The Fannie Mae National Housing Survey is out this week, and I swear to god if I hear one more less-than-impartial report talking about a wait-and-see attitude to 2012 among American consumers I will scream.
They took a wait-and-see attitude to 2008, 2009 as well and maybe even 2010, but by 2011 it is pretty much engrained that the recovery is not something you wait and see for, it is a long and drawn out process. US consumers are either hit hard by it and dependent on recovery, or they aren't, and only those that aren't are considering buying houses, with many of them investing in multiple properties at bargain basement prices.
Consumer sentiment on housing expectations is stabilizing as the year winds down and consumers are adopting a “wait and see” attitude towards 2012, said the Fannie Mae report.
However, according to the report US consumers are sure of one thing -- rents will rise in 2012. Of those surveyed by the firm some 41% expect a rise in house rental rates next year, with 3.2% being the average expected rise. Surprisingly the figures are lower than last month when 47% of respondents predicted rents to rise in 2012.
Consumer expectations are in line with the predictions of National Association of Realtors, wich forecasts multifamily rents to rise 3.5 percent next year.

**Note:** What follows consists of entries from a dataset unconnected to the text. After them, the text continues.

First-principles data

r2SCAN+D4 run on GaAl4N5 in Imm2, no. 44 finished: hole eff. mass (directional harmonic avg.) = 0.892 m₀
HLE17 run on BaAs2P in C2/m, no. 12 finished: hole eff. mass (directional harmonic avg.) = 0.708 m₀
vdW-DF3-opt1 run on CaMgSbCl in R-3m finished: hole eff. mass (directional harmonic avg.) = 0.430 m₀
optB88-vdW run on CsRbLi2S2 in P4mm, no. 99 finished: hole eff. mass (directional harmonic avg.) = 1.152 m₀
SOGGA11 run on BaCaBiTaO6 in R3 (remark: doubtful) finished: hole eff. mass (directional harmonic avg.) = 0.890 m₀
r2SCAN run on HfTi2FeOs2Al6 in Imm2, no. 44 (remark: doubtful) finished: hole eff. mass (directional harmonic avg.) = 0.611 m₀
PBEsol run on Zn3Se2Te in P3m1, no. 156 finished: hole eff. mass (directional harmonic avg.) = 0.205 m₀, Hill shear modulus = 26.98 GPa, VRH Young's modulus = 70.29 GPa, stiffness matrix element C11 = 101.4 GPa, stiffness matrix element C12 = 40.65 GPa
SCAN+rVV10 run on Al3Ga2P3Se3 in Pmm2 finished: hole eff. mass (directional harmonic avg.) = 0.782 m₀, Ga5P3Se3–Al5P3Se3 mixing energy (Pmm2 endmembers as reference) = -7.759 meV per atom
LDA run on CdSiF6 in R-3 finished: hole eff. mass (directional harmonic avg.) = 2.609 m₀
PBEsol run on GaSnO3 in P-31m, no. 162 finished: hole eff. mass (directional harmonic avg.) = 0.698 m₀, Hill shear modulus = 43.99 GPa, VRH Young's modulus = 116.4 GPa, stiffness matrix element C11 = 225.6 GPa, stiffness matrix element C12 = 88.19 GPa
r2SCAN+D3(BJ) run on LiAgCl2 in I-42d, no. 122 finished: hole eff. mass (directional harmonic avg.) = 3.478 m₀
r2SCAN+D3(BJ) run on ScGa2AlN4 in Pmm2, no. 25 (remark: doubtful) finished: hole eff. mass (directional harmonic avg.) = 1.356 m₀
LDA run on K2H2Se in C2/c, no. 15 (remark: doubtful) finished: hole eff. mass (directional harmonic avg.) = 2.514 m₀
PBEsol run on CsAgTe in P-6m2, no. 187 finished: hole eff. mass (directional harmonic avg.) = 0.237 m₀, Hill shear modulus = 14.57 GPa, VRH Young's modulus = 37.02 GPa, stiffness matrix element C11 = 66.07 GPa, stiffness matrix element C12 = 31.90 GPa
LDA run on BaTiWO6 in P312, no. 149 finished: hole eff. mass (directional harmonic avg.) = 1.068 m₀
WC run on KIrS2 in R-3m, no. 166 finished: hole eff. mass (directional harmonic avg.) = 0.865 m₀
BEEF-vdW run on GeBi4STe6 in P-3m1, no. 164 finished: hole eff. mass (directional harmonic avg.) = 0.316 m₀
PBEsol run on Mg3CdO4 in Imm2, no. 44 finished: hole eff. mass (directional harmonic avg.) = 1.987 m₀, Hill shear modulus = 45.48 GPa, VRH Young's modulus = 121.7 GPa, VRH Poisson's ratio = 0.337, longitudinal acoustic velocity (polycrystalline average) = 6.617 km s⁻¹
r2SCAN run on CuCoS2 in P21/m, no. 11 finished: hole eff. mass (directional harmonic avg.) = 1.052 m₀, highest phonon frequency at q = 0 for the cell used in the calculation = 440.5 cm⁻¹
r2SCAN run on BaN6 in Fddd (remark: doubtful) finished: hole eff. mass (directional harmonic avg.) = 4.304 m₀
r2SCAN+D3(BJ)-ATM run on LiCuIn2Te4 in I-42m, no. 121 finished: hole eff. mass (directional harmonic avg.) = 0.281 m₀
mBEEF run on Rb4Li4TeSe3 in I4mm (remark: doubtful) finished: hole eff. mass (directional harmonic avg.) = 1.050 m₀
rVV10 run on InSeI in C2/m, no. 12 (remark: doubtful: it relaxed to a cell whose proportions differ from the given one's by over 8%) finished: hole eff. mass (directional harmonic avg.) = 0.353 m₀, Hill shear modulus = 7.94 GPa, VRH Young's modulus = 20.96 GPa, VRH Poisson's ratio = 0.321
r2SCAN+D3(BJ) run on TiGe2O6 in P-31m, no. 162 finished: hole eff. mass (directional harmonic avg.) = 1.064 m₀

First-principles data

magnetite (Fe3O4) (Fd-3m) by WC -> electronic DOS in a window of about ±0.4 eV centered on the Fermi energy 0.488 states/eV per atom, spin polarization P close to the Fermi level -65.61 %, largest atomic spin magnetic moment 3.368 μB [experiment: ordered moment 4 μB (powder, for Fe, 298 K, A (tetrahedral) site, room temperature uncertain)]
CdZn5S6 (Amm2) by SevenNet-0+D3(BJ) (machine-learned potential) -> mean atomic volume 21.8 Å3/atom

Computed values

splitting of CHCO* into co-products CH* and CO* on the (111) face of molybdenum by rev-vdW-DF2 → r‡(C–C), breaking bond 2.08 Å, imaginary frequency of the transition state (magnitude, rigid slab) 200 1/cm, total net Bader charge of the adsorbed species in the TS geometry -1.86 e, ZPE correction to the forward barrier -0.06 eV
CCHCHC(a) → CHCHC(a) + C(a) on the ruthenium (10$\bar{1}$1) surface by rev-vdW-DF2 → r‡(C–C), breaking bond 2.07 Å, imaginary frequency of the transition state (magnitude, rigid slab) 503 1/cm, total net Bader charge of the adsorbed species in the TS geometry -1.25 e, ZPE correction to the forward barrier -0.07 eV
Hf2N2Se (space group P63/mmc) by PBEsol => 50th-percentile optical transition energy 5.337 eV
BiInRb2I6 (space group Fm-3m) by LAK => 50th-percentile optical transition energy 2.499 eV
HfSn4S4Se6 (space group P3m1), +1% biaxial strain in the (0001) plane by rev-vdW-DF2 => 50th-percentile optical transition energy 3.661 eV, E(ε) − E(0) 1.866 meV per atom, average in-plane normal stress (+ tensile, − compressive) 1.226 GPa
BaGe3Te4 (space group Pm) by r2SCAN => 50th-percentile optical transition energy 2.936 eV
Sr2OTe (space group P4/nmm), 8 GPa by G0W0+BSE => 50th-percentile optical transition energy 6.055 eV
Al2In4NAs5 (space group P3m1), 1.5 GPa by TASK (remark: doubtful: so small a gap may close between the k-points) => 50th-percentile optical transition energy 4.884 eV
N (space group Immm), 1.5 GPa by r²SCAN+D3(BJ) => 50th-percentile optical transition energy 11.49 eV
β-MoSi2, -1% uniaxial deformation along [11-20] by PBEsol => 50th-percentile optical transition energy 3.022 eV, E(ε) − E(0) 1.720 meV per atom, axial stress under uniaxial loading (tensile positive) -4.071 GPa
MgAsP (space group C222), under +1.5% shear between [001] and [010] by AK13 => 50th-percentile optical transition energy 5.083 eV
GaZn2AgO4 (space group Fmm2) by r2SCAN => 50th-percentile optical transition energy 6.773 eV
SrAg2SnS3Se (space group P2) by GW (G₀W₀@r²SCAN) => 50th-percentile optical transition energy 6.062 eV
scheelite WCaO4 by Hartree-Fock => 50th-percentile optical transition energy 18.97 eV
Ti2Cl3Br3 (space group Amm2), -1.5% biaxial strain in the (010) plane by r²SCAN+D3(BJ) => 50th-percentile optical transition energy 3.264 eV, E(ε) − E(0) 2.769 meV per atom, average in-plane normal stress (+ tensile, − compressive) -0.972 GPa
LiCa2AgCl6 (space group R3), at 1.5 GPa by N12 => 50th-percentile optical transition energy 9.168 eV
Cu2B2S3Se (space group Pc), -1.5% uniaxial strain along [100] by PBEsol => 50th-percentile optical transition energy 4.959 eV, E(ε) − E(0) 1.750 meV per atom, axial stress under uniaxial loading (tensile positive) -2.462 GPa
Cs3AlF6 (space group I4/mmm) by r2SCAN => 50th-percentile optical transition energy 14.31 eV
SrCsBr3 (space group P4/mbm) by r2SCAN => 50th-percentile optical transition energy 9.242 eV
YAgF4 (space group P4/mmm) by PBEsol => 50th-percentile optical transition energy 11.06 eV
Li6PO5I (space group F-43m) by HSE06+BSE => 50th-percentile optical transition energy 8.858 eV
Ag2MgF8 (space group I422), lattice fixed to that of MgCu2F8 by r2SCAN => 50th-percentile optical transition energy 4.268 eV
KNbO3 (space group Pm-3m), +3% uniaxial strain along [001] by r2SCAN => 50th-percentile optical transition energy 5.327 eV, E(ε) − E(0) 12.46 meV per atom, axial stress under uniaxial loading (tensile positive) 10.30 GPa
Na2Se5 (space group C2/m) by G0W0+BSE => 50th-percentile optical transition energy 3.405 eV
CS2 (space group Cmce), at 2 GPa by mBJ => 50th-percentile optical transition energy 4.596 eV
MgPb4SeTe4 (space group I4/mmm) by r2SCAN => 50th-percentile optical transition energy 2.541 eV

According to HSE06, the Cd2 Mg1 S2 Te1 (11-20) surface (P3m1) (slab thickness = 10.6 Å) has an ionization potential (IP) of 5.78 eV.
At the PBEsol level, the Ba1 Si1 Sr1 (100) surface (Pnma) (slab thickness = 12.6 Å) shows an ionization potential (IP) of 1.79 eV.
According to r2SCAN, the (001) surface of TiMnO4 (P2/c) (4.9 Å film) (remark: not the ground state) has an ionization potential (IP) of 6.98 eV.
At the HSEsol level, the Al2 Ga1 N3 (100) surface (C2/m) (slab thickness = 6.2 Å) shows an ionization potential (IP) of 5.31 eV.
At the PBEsol level, the (010) facet of K2W2O7 (dipotassium ditungstate) (P21/c) (slab thickness = 20.6 Å) shows an ionization potential (IP) of 5.63 eV.
According to r²SCAN+rVV10, the As1 Ca2 Cu2 Sb1 (11-20) surface (P-6m2) (slab thickness = 4.3 Å) has an ionization potential (IP) of 4.09 eV.
At the LDA level, a sheet of orthorhombic SiP2 (Pnma) (3 layers) shows an ionization potential (IP) of 5.81 eV.
According to HSE06, the F2 O3 Sr2 Ti1 (100) surface (P4/nmm) (slab thickness = 9.4 Å) has an ionization potential (IP) of 6.25 eV.
According to SCAN+rVV10, the Au2 I4 Rb1 Tl1 (010) surface (I222) (slab thickness = 4.3 Å) has an ionization potential (IP) of 5.91 eV.
At the r2SCAN level, the monoclinic Sr2ScSbO6 (010) surface (slab thickness = 8.5 Å) shows an ionization potential (IP) of 6.26 eV.
At the r²SCAN+D3(BJ)-ATM level, a 2D sheet of Br1 H1 S1 Zr1 (R3m) (4-layer stack) (remark: doubtful) shows an ionization potential (IP) of 6.99 eV.
At the PBEsol level, the Ba2 Cu1 O6 U1 (100) surface (I4/m) (slab thickness = 5.7 Å) shows an ionization potential (IP) of 4.38 eV.
According to PBEsol, the Hg2 Te3 Zn1 (100) surface (I-4m2) (slab thickness = 6.7 Å) has an ionization potential (IP) of 4.92 eV.
At the rVV10 level, a sheet of SnGeSe2 shows an ionization potential (IP) of 4.31 eV.
At the GAM level, the (010) surface of Cs2Pb2STe2 (C2/m) (5.2 Å film) shows an ionization potential (IP) of 3.33 eV.
At the SOGGA level, the K2 Mg2 O7 Si2 (10-10) surface (P-31m) (slab thickness = 8.8 Å) shows an ionization potential (IP) of 3.92 eV.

Despite the drop from August, the expectations represent stronger rental growth than is currently being achieved. Consumer expectations for next year exceed the current level of rent increases. The average monthly rent for all categories, including apartments and single-family homes, was $846 nationwide in the third quarter, up 2.5 percent from the same period a year earlier, according to Local Market Monitor.